Time is of the essence for digital TV migration and industry is waiting for the Department of Communications (DOC) to issue the set-top-box specifications, said trade and industry director-general Tshediso Matona.

Matona was answering questions during a parliamentary media briefing yesterday, along with trade and industry minister Mandisi Mpahlwa.

At a similar briefing on Monday, communications minister Ivy Matsepe-Casaburri seemed unsure when her department would issue its plan for the country's migration from analogue to digital TV broadcasting signals.

"We have examined what other countries have done and we should be taking our recommendations to Cabinet within the next few months, or even this month, with a plan to help the poor buy set-top boxes," she said.

According to what the DOC has released so far, and repeated by President Thabo Mbeki in his State of the Nation address, about 50% of the population should be covered by the digital broadcast signal at the start of the three-year dual illumination period, starting in November.

However, no details have yet emerged for plans to manufacture the set-top boxes that will convert the digital signals for display on a standard analogue TV, at what price these boxes will be sold, and how government hopes to subsidise the purchase of the boxes by the poor.

"We met with the electronics industry last week and they are obviously very keen to participate in this. However, they need the DOC to issue the specifications. With 2010 [World Soccer Cup], speed [for the issuing of the specifications] is of the essence," Matona said.

ICT charter

Mpahlwa and Matona also emphasised that industry sector charters, such as the ICT charter, were still important, even though the Department of Trade and Industry (DTI) had published its codes for good practice regarding black economic empowerment.

"Such charters are important as they are an expression of consensus of what's possible," Matona said. "But those charters have to be approved by the DTI and gazetted to become proper codes."

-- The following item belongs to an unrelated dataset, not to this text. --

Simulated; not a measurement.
{"formula": "SrLa8Co4", "space_group": "I4/m", "property": "Bader charges", "method": {"name": "r²SCAN, with Bader's analysis of the density", "program": "our DFT code", "known_error": "In our tests on over 100 crystals, our DFT code's and VASP's mean charges of an element differed by 0.01 e in the median, and by about 0.3 e at most, in perchlorates, where our DFT code's match a calculation with all the electrons."}, "notes": ["Sites are numbered by element in the order of the structure's list, and are given only where an element's atoms differ by 0.05 e or more.", "A Bader charge is not an oxidation state: in a salt it's usually smaller, and in an alloy it also counts how the atoms share the space.", "Our own script averages the atoms' charges, and gives any maximum of the density on a bond between two like atoms of a non-metal or metalloid to those atoms.", "Electrons between the atoms, as in an electride, count as an atom's unless the density has a maximum there.", "The remaining notes are on the crystal's structure and ground state.", "r²SCAN puts the magnetic metals Cr, Fe and Co too low in energy beside many of their compounds, so one that has been made can seem unstable, most of all where that element is among its competing phases."], "structure": {"cell": {"a": 13.932, "c": 4.272}, "sites": [["Sr", "2a", 0, 0, 0], ["La", "8h", 0.0423, 0.3361, 0], ["La", "8h", 0.3003, 0.349, 0], ["Co", "8h", 0.1476, 0.6702, 0]], "relaxed_in": "r²SCAN", "starting_structure": "a calculated one from the Alexandria database"}, "values": {"mean_charges_e": {"Sr": 0.58, "La": 0.73, "Co": -1.6}, "charges_of_unlike_sites_e": {"La1": 0.82, "La2": 0.63}, "mean_basin_volumes_Å3": {"Sr": 38.3, "La": 33.7, "Co": 26.8}}, "ground_state": {"method": "r²SCAN", "program": "our DFT code", "energy_above_hull_meV_per_atom": 86, "magnetic_order": "none"}, "run_times": {"this_property": ["Our DFT code, r²SCAN single point with Bader charges (13 atoms, 324 k-points): 23 s on 16 vCPUs (AMD EPYC)."]}}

However, Mpahlwa said, the ICT charter had not been received by the DTI for the 9 February deadline, and a new deadline has been set for August.

During the briefing, the minister said six new investments by international players had been secured for the government assistance support programme for business process outsourcing and that funding for the piloting of the Monyetla BPO skills programme had been secured.

Mpahlwa also stated that contact centres, one for tracking the approval progress of large private sector investments of more than R100 million, and the other to support SMEs, were on track for commissioning.